One of the most important factors to consider at the design stage of an experiment is the amount of data required to decide confidently whether the groups differ. It’s intuitive that more data leads to better conclusions. The trade-off is also clear: more data means more money or more time. However, it’s not easy to determine a specific sample size without diving into a statistics book and dealing with some non-trivial math. This post creates a bridge so that experimenters can perform formal required sample size calculations without going deeply into the mathematical details.

First, we’ll walk through a series of preparatory steps that are essential to determine a sample size:

Understand the distribution of the response metric
Determine a treatment effect type and minimum effect to detect
Pick a target confidence and power
Select the statistical procedure to detect differences in the response metric

Next, we’ll discuss a simulation procedure we use at Patreon to determine the exact amount of data that we need for any given experiment. Finally, we’ll illustrate the whole methodology with a real-world example.

A walk through the preparatory steps

Understand the distribution of the response metric

The first thing you should do once you’ve determined the main components of the experiment (observation unit, treatment and response metric), is understand the distribution of the response metric for the eligible population. Often, it is possible to do this with historical data, but if empirical data is not available, you can assume an appropriate probability distribution based on your domain knowledge. Besides forcing you to think about the range of values you expect to observe in the response metric, this allows you to calculate baseline summary metrics for the distribution (average and variance are the most relevant ones).

Some common distributions for the response metric are:

Binary (e.g., Bernoulli): whether a user signs up or not at the end of a sign-up funnel.
Count (e.g., Poisson): how many pledges a patron makes in a given month.
Skewed continuous distribution (e.g., Gamma): the amount of income that a new creator will make during their 6 month at Patreon.
Symmetric continuous distribution (e.g., Normal): the net change in a Patreon creator pledge base from one month to another.

Determine a treatment effect type and minimum effect to detect

Next, you should think about what type of effect your treatment will have on the response metric.
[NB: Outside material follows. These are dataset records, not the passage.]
Relaxed structures: Pd

Shear strain was applied to pure Pd between [110] and [001]. The strain is the decrease of the right angle between them, in hundredths of a radian. Only the atoms relaxed in the strained cells.

Pd (Fm-3m), +1.12% shear strain between [110] and [001], relaxed in PBEsol (our DFT code):
{"group": "C2/m", "cell": {"a": 4.722, "b": 2.741, "c": 2.741, "beta": 124.84}, "sites": [["Pd", "2a", 0, 0, 0]]}

Pd (Fm-3m), +1.12% shear strain between [110] and [001], relaxed in AM05 (VASP):
{"group": "C2/m", "cell": {"a": 4.714, "b": 2.736, "c": 2.736, "beta": 124.84}, "sites": [["Pd", "2a", 0, 0, 0]]}

Pd (Fm-3m), +1.12% shear strain between [110] and [001], relaxed in r2SCAN (our DFT code):
{"group": "C2/m", "cell": {"a": 4.762, "b": 2.764, "c": 2.764, "beta": 124.84}, "sites": [["Pd", "2a", 0, 0, 0]]}

Pd (Fm-3m), +1.12% shear strain between [110] and [001], relaxed in LDA (SIESTA):
{"group": "C2/m", "cell": {"a": 4.669, "b": 2.71, "c": 2.71, "beta": 124.84}, "sites": [["Pd", "2a", 0, 0, 0]]}

Pd (Fm-3m), +2.25% shear strain between [110] and [001], relaxed in PBEsol (our DFT code):
{"group": "C2/m", "cell": {"a": 4.697, "b": 2.741, "c": 2.741, "beta": 124.4}, "sites": [["Pd", "2a", 0, 0, 0]]}

Pd (Fm-3m), +2.25% shear strain between [110] and [001], relaxed in AM05 (VASP):
{"group": "C2/m", "cell": {"a": 4.689, "b": 2.736, "c": 2.736, "beta": 124.4}, "sites": [["Pd", "2a", 0, 0, 0]]}

Pd (Fm-3m), +2.25% shear strain between [110] and [001], relaxed in r2SCAN (our DFT code):
{"group": "C2/m", "cell": {"a": 4.736, "b": 2.764, "c": 2.764, "beta": 124.4}, "sites": [["Pd", "2a", 0, 0, 0]]}

Pd (Fm-3m), +2.25% shear strain between [110] and [001], relaxed in LDA (SIESTA):
{"group": "C2/m", "cell": {"a": 4.644, "b": 2.71, "c": 2.71, "beta": 124.4}, "sites": [["Pd", "2a", 0, 0, 0]]}

Pd (Fm-3m), +3.38% shear strain between [110] and [001], relaxed in PBEsol (our DFT code):
{"group": "C2/m", "cell": {"a": 4.672, "b": 2.741, "c": 2.741, "beta": 123.97}, "sites": [["Pd", "2a", 0, 0, 0]]}

Pd (Fm-3m), +3.38% shear strain between [110] and [001], relaxed in AM05 (VASP):
{"group": "C2/m", "cell": {"a": 4.663, "b": 2.736, "c": 2.736, "beta": 123.97}, "sites": [["Pd", "2a", 0, 0, 0]]}

Pd (Fm-3m), +3.38% shear strain between [110] and [001], relaxed in r2SCAN (our DFT code):
{"group": "C2/m", "cell": {"a": 4.711, "b": 2.764, "c": 2.764, "beta": 123.97}, "sites": [["Pd", "2a", 0, 0, 0]]}

Pd (Fm-3m), +3.38% shear strain between [110] and [001], relaxed in LDA (SIESTA):
{"group": "C2/m", "cell": {"a": 4.619, "b": 2.71, "c": 2.71, "beta": 123.97}, "sites": [["Pd", "2a", 0, 0, 0]]}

The most common assumption is that the treatment will cause the response metric to increase (or decrease) by a constant value for every observation unit. Because you’ve already established some baseline values during the first step, you should be able to quantify the size of the effect concretely. For example, if you are evaluating the amount of income that a new creator will make during their sixth month at Patreon, you could say that the treatment will cause them to have a additional $15 (on top of what they would make without the treatment). Or if you know that average earnings at the sixth month is $1000, then you could assume that the treatment will cause a 1% boost, which would be equivalent to $10 extra for everyone who gets the treatment.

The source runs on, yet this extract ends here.